What the task asks:
Filter the records below for the word "machine". Keep each line that has it.

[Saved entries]
Computed values

Hf₄WC₅ [R3̄m, No. 166]
functional: MACE-MPA-0 (machine-learned potential)
remark: without LO-TO splitting
ω_max(Γ): 685 cm^-1

Ga₂SeS, 2D sheet
functional: r²SCAN
remark: without LO-TO splitting
ω_max(Γ): 349 cm^-1

ZrPdS₄ [P2/m, No. 10]
functional: vdW-DF-C09
remark: without LO-TO splitting
ω_max(Γ): 339 cm^-1

rock-salt HfN [Fm-3m]
functional: GGA-PBEsol
remark: doubtful; without LO-TO splitting
ω_max(Γ): 503 cm^-1

HfTa₅C₆ [P3̄m1, No. 164]
functional: PET-OMAD-S (machine-learned potential)
remark: without LO-TO splitting
ω_max(Γ): 700 cm^-1

SnPtS₄ [P3̄m1, No. 164]
functional: PET-OMAD-S+D3(BJ) (machine-learned potential)
remark: doubtful: it relaxed to a cell whose proportions differ from the given one's by over 8%; without LO-TO splitting
ω_max(Γ): 339 cm^-1

KAg2SbS4 [I-42m]
functional: PET-OMAD-S (machine-learned potential)
remark: without LO-TO splitting
ω_max(Γ): 358 cm^-1

LiHTe [Pmc2₁, No. 26]
functional: GGA-PBE
remark: without LO-TO splitting
ω_max(Γ): 2057 cm^-1

SiGe [Imm2, No. 44], ε_biax = +1% in the (001) plane
functional: GFN1-xTB (tight binding)
remark: without LO-TO splitting
ω_max(Γ): 423 cm^-1
experiment: Si0.5Ge0.5 (diamond-type random alloy, Fd-3m): highest zone-centre phonon = 490 cm⁻¹ (film, 300 K, Raman scattering)

CdZnS₂ [P3m1, No. 156]
functional: GGA-PBE
remark: without LO-TO splitting
ω_max(Γ): 309 cm^-1

ScLuO₃ [P3m1, No. 156], ε_biax = +0.8% in the (0001) plane
functional: GGA-PBEsol
remark: without LO-TO splitting
ω_max(Γ): 549 cm^-1

TaMoW2 [Pmmm]
functional: GGA-PBEsol
remark: without LO-TO splitting
ω_max(Γ): 256 cm^-1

Output of the exercise:
functional: MACE-MPA-0 (machine-learned potential)
functional: PET-OMAD-S (machine-learned potential)
functional: PET-OMAD-S+D3(BJ) (machine-learned potential)
functional: PET-OMAD-S (machine-learned potential)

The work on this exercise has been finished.